Okay, first of all, can I just say that if your last name, or first for that matter, was "Dick," wouldn't you change it as soon as you could? Can you imagine having the name Dick in middle school? Ay, the horrors! Okay, I'm done.

Almost 25 years ago I made a commitment to reality, whatever that turned out to be, by getting and staying clean and sober. And I have done the best I can...or HAVE I?

It's all relative. First it was booze. Then it was drugs. Take them away and it was anorexia and food obsession, which, by the way, will never be perfected as I have to form SOME kind of relationship with food to continue to exist, said relationship also striving toward a healthy reality. Face that, then it's "romance" or as some would say sex, again, not total abstinence but...sane or "healthy"? Face that, then it's money and finances. Again, more of the same.

So let's see now, we've got AA, OA, AlAnon, DA. Oh, and I quit smoking. Without an A.

Now, there have been many, many other sometimes mucho fun and, alternately, somewhat destructive things I have put in the place of these obstacles to the facing of reality, but most of them wouldn't kill me eventually. The one I'm bumping up against most right now is fantasy land. Again, something that won't kill me and doesn't need to go away completely, but right now it's got my laundry piling up and the cupboards bare.

How did I become unpleasantly aware of this? Last night I was with a group that was talking about "self-care" and I could feel myself get really twisted and annoyed. I thought, "I don't relate to this namby-pamby crap anymore, this kindergarten of the basic spiritual search, and I don't feel like sitting through my ABC's again. I know how to take care of myself and I do and blah, blah, blah, hmmmmmm...I'd like to lose some weight [because I've noticed all day that my waistband has been cutting off my circulation] and I wonder if that guy [I was thinking about all day] will call [and we can do what I was imagining] and I wish my hair would grow out longer [like I pictured it looked all day] and I think ...." Non-stop.

Somewhere in the speaking going on around me [while I was thinking], interrupting the busy signal I was creating by chronic self-absorption, a guy I know said the words "self-indulgent" and "alienation." Wham! Back in the NOW.

Here I am again, in the running for another overhaul of my spiritual ABC's. There is such a world of difference between self-care and self-absorption, and I've been living pretty much in the latter. How do I know? I look in between those brackets and see what I've really been up to [all day] versus what's on my to-do (self care) list!! I got a lot done on the Planet Nancy this week, but here on Earth I still need to do laundry, go grocery shopping, get dog food, make a doctor's appointment, set up a dentist appointment, fill out a camp scholarship form and job hunt. Take a shower, read a book, play a game, write a story, make a phone call, have coffee with a friend. All self-care. None done.

I believe in fantasy and I think there's definitely a time and place for it in everyone's life, even daily. But like the definition I found of self-indulgence: "to yield to desires and whims of, especially to an excessive degree, to allow unrestrained gratification (i.e., indulged herself with idle daydreams) - if I can put it into practice in between big chunks of actually living my life it might add to instead of take away. I think it's called pulling oneself back into "living in the NOW."

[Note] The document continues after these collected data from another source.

Estimates, from a fitted model

Table. ML-estimated static dielectric constant.
Ti0.25Zr0.2125La0.0375Hf0.25Sn0.25O2 (Pbcn) 28.6
Ca2LaNbO6 30.5
KSCAs 8.0
CaLi2P4O12 6.6
CaC2B2O8 6.0
SbN (antimony nitride) 28.0
Fe1.7Al0.3O3 18.2
Zn3Lu2O7 (P6_3/mmc) 11.4
TeCoWO6 (P2_12_12) 14.0
MnPb2S2O6 21.9
GaSb0.6As0.4 15.0
Ca2Cu2Eu2O11Ti2 31.3
Hf3MnO8 (Pbcn) 21.3
BHInKO9V2 8.9
ScCeSe3 22.2
CuFeSeO 15.8
BaDy2PdS0.1O4.9 21.4
MoBiAgSO8 21.0
LuVMoO6 (Pnma) 18.1
SrNa2As4Se12 12.2
Ge50C2 16.3
Ni3Fe2Ta6Ba9O30 25.4
Fe2BHO4 (P21) 9.6
La2Cl5 9.3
Output of a DFT surrogate for materials that may not exist.

With ML-r²SCAN+rVV10, we obtain for Mn₆SeSn₂Te₃ in C2/m a longitudinal sound speed of 3.45 km/s.
Calculations on Pt₃RhSr₄ in Pmm2 with ML-r²SCAN yield a universal anisotropy index of 0.35.
With ML-r²SCAN+rVV10, we obtain for BaCaCuTe₃ in Cmcm a colour CIELAB (L*) of 44.9.
With ML-r²SCAN, we obtain for BiCoPd in P-4m2 a reflectance (450 nm) of 55.3 %.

Estimates from a network trained on simulations (not simulated directly)

At the ML-r2SCAN level, La2O2S (P63/mmc) (at 300 K) shows an isotopically pure κph of 9.8 W/m-K.
According to ML-r2SCAN, Sr₃B₂N₄ (C2/c) (at T = 300 K) has an isotopically pure κph of 1.97 W/m-K.
At the ML-r2SCAN+U level, MgV2O5 (C2) (at 300 K) shows an isotopically pure κph of 5.6 W/m-K.
According to ML-r2SCAN+rVV10, MnGeTe₃ (P2₁/c) (at T = 300 K) has an isotopically pure κph of 0.87 W/m-K.
At the ML-r2SCAN level, Mg2TeSe (I212121) shows an isotopically pure average lattice thermal conductivity at 300 K (r2SCAN, BTE) of 9.0 W/m-K.
According to ML-r2SCAN, AsTeO4 (C2) (at 300 K) has an isotopically pure κph of 1.83 W/m-K.
At the ML-r2SCAN level, In₃O₃(AsO₄) (R3m) (at T = 300 K) shows an isotopically pure κph of 2.98 W/m-K.
At the ML-r2SCAN+rVV10 level, LiAgGa₂O₄ (I4̄) (at T = 300 K) shows an isotopically pure κph of 4.1 W/m-K.
According to ML-r2SCAN, NaAu₃₁S₁₆ (R3̄m) has an isotopically pure average lattice thermal conductivity at 300 K (r2SCAN, BTE) of 0.74 W/m-K.
According to ML-r2SCAN, RaO (P6₃/mmc) has an isotopically pure average lattice thermal conductivity at 300 K (r2SCAN, BTE) of 3.7 W/m-K.
At the ML-r2SCAN level, Sr₂TiOF₆ (Cc) (at T = 300 K) shows an isotopically pure κph of 1.43 W/m-K.
At the ML-r2SCAN level, Li₈ZrS₆ (P6₃cm) shows an isotopically pure average lattice thermal conductivity at 300 K (r2SCAN, BTE) of 3.14 W/m-K.
At the ML-r2SCAN+rVV10 level, Rb₂ZrAl₂Ga₂Cu₂S₈ (P4̄2₁m) (at T = 300 K) shows an isotopically pure κph of 1.12 W/m-K.
According to ML-r2SCAN, MnCr₂O₄ (C2/m) (at T = 300 K) has an isotopically pure κph of 21.6 W/m-K.
According to ML-r2SCAN+U, Mg₁₄FeMnO₁₆ (Pmmm) (at T = 300 K) has an isotopically pure κph of 26.2 W/m-K.
According to ML-r2SCAN, Mg₂SnAs₂ (P1) (at T = 300 K) has an isotopically pure κph of 2.01 W/m-K.
At the ML-r2SCAN level, Sr3RaRuO6 (R-3c) (at 300 K) shows an isotopically pure κph of 3.4 W/m-K.
At the ML-r2SCAN level, Er₂Ti₂O₇ (C2/m) (at T = 300 K) shows an isotopically pure κph of 5.5 W/m-K.
At the ML-r2SCAN level, C₄H₁₀N₂S (P2₁/c) (at T = 300 K) shows an isotopically pure κph of 1.44 W/m-K.
According to ML-r2SCAN, cobaltite (CoAsS) (at T = 300 K) has an isotopically pure κph of 29.0 W/m-K.
At the ML-r2SCAN level, Ba₂ZnWO₆ (P1̄) (at T = 300 K) shows an isotopically pure κph of 2.47 W/m-K.
According to ML-r2SCAN+rVV10, MgZn₂BaS₄ (I4̄2m) (temperature: 300) has an isotopically pure average lattice thermal conductivity at 300 K (r2SCAN, BTE) of 3.16 W/m-K.
At the ML-r2SCAN+rVV10 level, Sc2Si2Te3S3 (P1) shows an isotopically pure average lattice thermal conductivity at 300 K (r2SCAN, BTE) of 4.7 W/m-K.
At the ML-r2SCAN+rVV10 level, TiPtGe (F4̄3m) shows an isotopically pure average lattice thermal conductivity at 300 K (r2SCAN, BTE) of 30.1 W/m-K.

According to ML-DFT (r2SCAN), Nd2GaNi18Ag3 [R-3m, no. 166] has a K/μ of 2.39.
At the ML-DFT (r2SCAN) level, BaAuAl2Ge2 [P-3m1] shows a K/μ of 2.18.
At the ML-DFT (r2SCAN) level, Ac2TeS [P63/mmc] shows a K/μ of 1.89.
According to ML-DFT (r2SCAN), Ti6Ru7Al [R-3, no. 148] has a K/μ of 1.92.
At the ML-DFT (r2SCAN) level, SrZnAl2 [P2_1/m, no. 11] shows a K/μ of 1.45.
At the ML-DFT (r2SCAN) level, Sr3P6O6N8 [P-3, no. 147] shows a K/μ of 1.66.
At the ML-r2SCAN+rVV10 level, Sb8P3S5 [R-3m, no. 166] shows a K/μ of 1.90.
According to ML-DFT (r2SCAN), Hf2CuN [Cmcm, no. 63] has a K/μ of 2.05.
At the ML-DFT (r2SCAN) level, NdOsO4 [Pna2_1, no. 33] shows a K/μ of 2.25.
At the ML-DFT (r2SCAN) level, Ni3W2Al [P-3m1, no. 164] shows a K/μ of 2.67.
According to ML-DFT (r2SCAN), Hf6Al3Zn7Ga8Au6 [P-6, no. 174] has a K/μ of 2.34.
According to ML-DFT (r2SCAN), Ca10Ta3Al3Pd18Au4 [P-4m2, no. 115] has a K/μ of 3.04.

# Properties predicted by machine learning for real and hypothetical materials

According to ML-r2SCAN+U and HSE06, monoclinic BeZnSi2O6 [C2/c] has an IR intensity of the most intense mode of 1400 km/mol.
ML-r2SCAN meta-GGA predicts that Nb6CN5 (C2/m, monoclinic) has a longitudinal sound velocity of 8.18 km s⁻¹. ML-r2SCAN meta-GGA predicts that CaYPtSi2 (I-4m2, tetragonal) has a longitudinal sound velocity of 5.17 km s⁻¹. ML-r2SCAN meta-GGA predicts that BaSrSn3 (P4_2/mcm, tetragonal) has a longitudinal sound velocity of 3.21 km s⁻¹. ML-r2SCAN meta-GGA predicts that Ca2Pd3Ga4Al (P-4m2) has a longitudinal sound velocity of 4.40 km s⁻¹. ML-r2SCAN meta-GGA predicts that YRh2Al (I41/amd) has a longitudinal sound velocity of 5.15 km s⁻¹. ML-r2SCAN meta-GGA predicts that GaCu8Ag3Au12 (Cm, monoclinic) has a longitudinal sound velocity of 3.50 km s⁻¹. ML-r2SCAN meta-GGA predicts that Ag2ZrTe2Se (C2/m, monoclinic) has a longitudinal sound velocity of 3.01 km s⁻¹. ML-r²SCAN+rVV10 predicts that BaCaTiS4 (P21/m) has a longitudinal sound velocity of 4.15 km s⁻¹.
# Values estimated by a neural network (not calculations)

4H-SiC(000-1) covered by MoIr3
functional: ML-r²SCAN with HSE06 band edges
remark: this method failed a lab check
electron barrier height: 1.1 eV

AlGaN2(0001) covered by MoB
functional: ML-r²SCAN with HSE06 band edges
remark: this method failed a lab check
electron barrier height: 2.2 eV

Be4B on GaN(0001)
functional: ML-r²SCAN with HSE06 band edges
remark: this method failed a lab check
electron barrier height: 0.3 eV

H-terminated diamond(110) covered by YC2
functional: ML-r²SCAN with HSE06 band edges
remark: this method failed a lab check
electron barrier height: 4.2 eV

AlN(0001) covered by YGa2
functional: ML-r²SCAN with HSE06 band edges
remark: this method failed a lab check
electron barrier height: 2.4 eV

Si(110) covered by HfRu, with interfacial Se
functional: ML-r²SCAN with HSE06 band edges
remark: this method failed a lab check
electron barrier height: 0.3 eV

CdS(000-1) covered by VAu2
functional: ML-r²SCAN with HSE06 band edges
remark: this method failed a lab check
electron barrier height: 0.5 eV

Ga2AsSb(001) covered by La2Sn5
functional: ML-r²SCAN with HSE06 band edges
remark: this method failed a lab check
electron barrier height: -0.1 eV

GaP(110) covered by CaMg2
functional: ML-r²SCAN with HSE06 band edges
remark: this method failed a lab check
electron barrier height: 1.0 eV

ZnO(0001) covered by YAg
functional: ML-r²SCAN with HSE06 band edges
remark: this method failed a lab check
electron barrier height: -0.3 eV

InAs(001) covered by LaOs2
functional: ML-r²SCAN with HSE06 band edges
remark: this method failed a lab check
electron barrier height: -0.7 eV

AuGa on N-terminated diamond(001)
functional: ML-r²SCAN with HSE06 band edges
remark: this method failed a lab check
electron barrier height: 3.3 eV

ErPt2 on F-terminated diamond(110)
functional: ML-r²SCAN with HSE06 band edges
remark: this method failed a lab check; 4f levels left out
electron barrier height: 0.7 eV

Ge(110) covered by WRh3
functional: ML-r²SCAN with HSE06 band edges
remark: this method failed a lab check
electron barrier height: 0.6 eV

AlN(0001) covered by Li
functional: ML-r²SCAN with HSE06 band edges
remark: this method failed a lab check
electron barrier height: 1.9 eV

Ta3Sb on GaAs(110)
functional: ML-r²SCAN with HSE06 band edges
remark: this method failed a lab check
electron barrier height: 0.6 eV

| formula | theory | remark | unrelaxed work of separation [J/m²] |
|---|---|---|---|
| a-HfSiO4/Hf3Ta interface | ML-r²SCAN | a learned potential made the glass | 3.07 |
| a-HfO2/crystalline HfTi interface, with 4.5 interfacial O atoms per nm² | ML-r²SCAN | a learned potential made the glass | 3.70 |
| largely disordered BeV on amorphous ZrO2 | ML-r²SCAN | a learned potential made the glass | 3.87 |
| PdPt on amorphous HfSiO4 | ML-r²SCAN | a learned potential made the glass | 0.71 |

| formula | method | remark | static dielectric constant |
|---|---|---|---|
| Al27.5Si7.7Sc2.3Sr1.2O61.3 glass | ML-DFT-r2SCAN | a learned potential made the glass | 8.1 |
| Ge29.7Hf3.7O66.7 glass | ML-DFT-r2SCAN | a learned potential made the glass | 6.72 |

# ML estimates (not first-principles results)

Crystal; Space group; Theory; Imaginary part of the interband dielectric function at 0.5 eV
Tm2Ni2Zr; Immm; ML-DFT (r2SCAN); 70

I am a compulsive thinker by nature. Always have been. Much of the time I know I'm doing it and I'll indulge, even when the phone rings or the doorbell sounds. It doesn't do much for my real world, at least the way I practice it thus far. But wouldn't it be great if I were a compulsive writer-downer of my compulsive thinking and then a compulsive promoter of my compulsive writing down of my compulsive thoughts? Would I need yet another program, I mean other than Quick Books, to add up all the revenue to be made?

Today I'm grateful that learning, particularly learning to be me, is a lifelong process.